→ **TASK TO COMPLETE**
Below are entries. Pull out all lines containing "surface".

→ **RECORDED INFORMATION**
Calculated properties

Crystal	Space group	Method	Remark	Net magnetic moment [μB per atom]
V4FeZn	P4/mmm	DFT (r2SCAN)	doubtful	0.0
B1 C1 Fe1 Sc1	P4/nmm	DFT-PBEsol	-	0.4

formula & space group & system & theory & remark & result & measured \\
\hline
ordered Cd0.75Zn0.25Se0.75Te0.25 & No. 6 & - & r2SCAN & - & heat of formation -0.7 eV atom⁻¹ & - \\
BaCaAuSb & No. 216 & - & TM & - & heat of formation -0.8 eV atom⁻¹ & - \\
YCuZn & No. 63 & - & HISS & - & D(E) averaged from about 0.2 eV below to about 0.2 eV above E_F 0.432 states/eV per atom & - \\
TiTa2CN2 & No. 156 & fixed TiW2CN2 cell & PBEsol+DMFT & - & maximum dynamically screened moment of a d shell in the paramagnetic state 0.171 μ_B; max. d-shell μ_inst 1.436 μ_B; quasiparticle mass enhancement 1/Z 1.137 & - \\
MgScIrSi & F-43m & - & r2SCAN & - & heat of formation -0.6 eV atom⁻¹ & - \\
Nb7Ta & I4/mmm & - & HSE06 & - & computed VBM–CBM gap 0.0 eV & - \\
Gd2ScInO & No. 123 & - & HSE06 & not the ground state & heat of formation -1.5 eV atom⁻¹ & - \\
PSeCl & No. 160 & - & MGGAC & - & electron effective mass 0.31 m_0 & - \\
HfSn3S7Se & No. 156 & - & HSE06 & - & computed VBM–CBM gap 1.5 eV & - \\
VRh & No. 65 & (100) plane strained biaxially by +1.5% & PBEsol & - & atomic volume 13 A^3/atom & unstrained VRh (P4/mmm): volume 13.58 Å³/atom (diffraction) \\
Sc2Pd2Zn & Immm & - & r2SCAN & - & computed VBM–CBM gap 0.0 eV & - \\
TaCo2Al & No. 225 & under uniaxial strain of -2.25% in the [110] direction, other dimensions fixed & SevenNet-0 (machine-learned potential) & - & lowest optical phonon frequency at Γ (imaginary shown as negative) 78.47 1/cm & - \\
NbOsSb & No. 216 & - & PBEsol & doubtful: the gap is so narrow that the bands may be inverted & electron effective mass 0.28 m_0 & - \\
B5Al2P4As3 & No. 160 & - & HSE06 & - & computed VBM–CBM gap 0.0 eV & - \\
NbMoSeTe3 & No. 156 & - & HSE06 & - & computed VBM–CBM gap 0.0 eV & - \\
NaInS2 & No. 160 & - & PBEsol & - & mean long-wavelength refractive index 2.444 & - \\
Sc4SbGaN2 & P-6m2 & - & MS-PBEl & - & computed VBM–CBM gap 0.0 eV & - \\
BaBi2O4 & No. 166 & - & optB88-vdW & - & atomic volume 21 A^3/atom & - \\
Pb2Te5 & No. 12 & - & WC & doubtful: it includes the strain energy of another functional's geometry & heat of formation 0.0 eV atom⁻¹ & - \\
LiRh2Si & Immm & - & PBEsol & - & atomic volume 12 A^3/atom & - \\
ordered In0.25Ga0.75P0.5Sb0.5 & No. 115 & - & HSE12 & - & computed lowest direct band-gap energy E_dir 0.924 eV & - \\
ordered Ge0.5Si0.5C & No. 187 & at a pressure of 1.5 GPa & r2SCAN+D3(BJ) & - & ΔV/V_0 -4.519 % & - \\
half-Heusler TiPtGe & F-43m & +1.6% biaxial strain in the (001) plane & PBEsol & - & energy difference ΔE with respect to the unstrained lattice 4.873 meV atom⁻¹; direction-averaged in-plane stress σ_ip (positive for tension) 3.016 GPa & - \\
Ir5Al4Ge & No. 123 & under uniaxial strain of -1% in the [110] direction & v2-sregTM & - & computed VBM–CBM gap 0.0 eV & - \\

Calculated properties

r2SCAN run on Ca4IrO6 (R-3c), Sb substituting for Ir, 1 in 4 finished: cell length a = 9.352 Å, cell length c = 11.20 Å, mean distance between the dopant and its 6 nearest neighbours = 1.991 Å, relative change in volume per atom = 1.200 %
r2SCAN run on Nb6C5N(10-10) surface (P-31m, trigonal), film thickness 9.2 Å finished: surface energy = 3.44 J/m2
r2SCAN run on LiPdH(110) surface (P4/mmm, tetragonal), film thickness 9.7 Å finished: surface energy = 0.95 J/m2
r²SCAN+SOC run on Pt2Ni12Ge7 (P-6, hexagonal), point defect In_Ge (site 1 of 3), substitution level 1/14 finished: DOS within ~0.4 eV of E_F = 0.490 states/eV per atom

DFT results

When C₂₀H₁₈ (C2, no. 5) (+1.2% biaxial strain in the (001) plane) is calculated with rVV10, the volume is 8.8 Å³ per atom. Experiment gives unstrained C20H18 (C2) a volume of 9.16 Å³/atom (130 K, diffraction).
We ran HISS on BaPdGa (P2₁/c, no. 14) and found that its volume is 27.7 Å³ per atom.
When Li2ThBi2 (P-3m1) (at 3 GPa) is calculated with HSE06, the volume is 26.4 Å³ per atom.
When NiRhPdGa (F4̄3m, no. 216) (-2% biaxial strain in the (001) plane) is calculated with PET-OMat-S (machine-learned potential), the volume is 13.6 Å³ per atom.
We ran PET-MAD-S 1.6+D3(BJ) (machine-learned potential) on POI₃ (Pmn2₁, no. 31) (+1.5% uniaxial strain along [001]) and found that its volume is 37.2 Å³ per atom.
We ran CHGNet 0.3.0 (machine-learned potential) on 1:2 ordered perovskite Ba₃NiNb₂O₉ (-2.25% uniaxial strain along [11-20]) and found that its volume is 14.0 Å³ per atom.
We ran SOGGA on In₄Al₃As₆Sb (R3m, no. 160) and found that its volume is 26.5 Å³ per atom.
We ran r2SCAN on Sb₄SSe₅ (C2/m, no. 12) (-2.4% biaxial strain in the (001) plane) and found that its volume is 28.3 Å³ per atom.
Calculated properties

Crystal  Space group  Functional  Result
GeSi2Te5  Cmcm  r²SCAN+rVV10  net moment 0.00 μB/atom
Co₃IrPt₂  P4/mmm  DFT-r2SCAN  net moment 1.33 μB/atom
CaPt₃P₂F₂  C2/m  PET-MAD, harmonic, on a structure that the potential relaxed and DFT didn't  lowest optical phonon at Γ (negative if imaginary) by a learned potential 7 cm⁻¹; highest phonon at Γ without the LO shift by a learned potential 450 cm⁻¹; lowest phonon among the waves that double the cell (negative if imaginary) by a learned potential -32 cm⁻¹; most imaginary phonon (negative, or 0 if there is none) by a learned potential -32 cm⁻¹; top of the phonon spectrum by a learned potential 466 cm⁻¹
Cu₄HfO₄  P2₁/c  DFT-r2SCAN  energy of formation -1.55 eV/atom
Mg₃Te₂Se  Cc  r²SCAN+rVV10  net moment 0.00 μB/atom
TaVGe2  P21/m  DFT-r2SCAN  energy of formation -0.11 eV/atom
ordered KBa₃CrZr₀.₅Ti₀.₅Ru₂O₁₂  C2/m  DFT-HSE06  computed least direct gap 2.10 eV
ScNbOSe₃  R-3m  r²SCAN+rVV10  energy of formation -1.67 eV/atom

→ **YOUR SOLUTION**
r2SCAN run on Nb6C5N(10-10) surface (P-31m, trigonal), film thickness 9.2 Å finished: surface energy = 3.44 J/m2
r2SCAN run on LiPdH(110) surface (P4/mmm, tetragonal), film thickness 9.7 Å finished: surface energy = 0.95 J/m2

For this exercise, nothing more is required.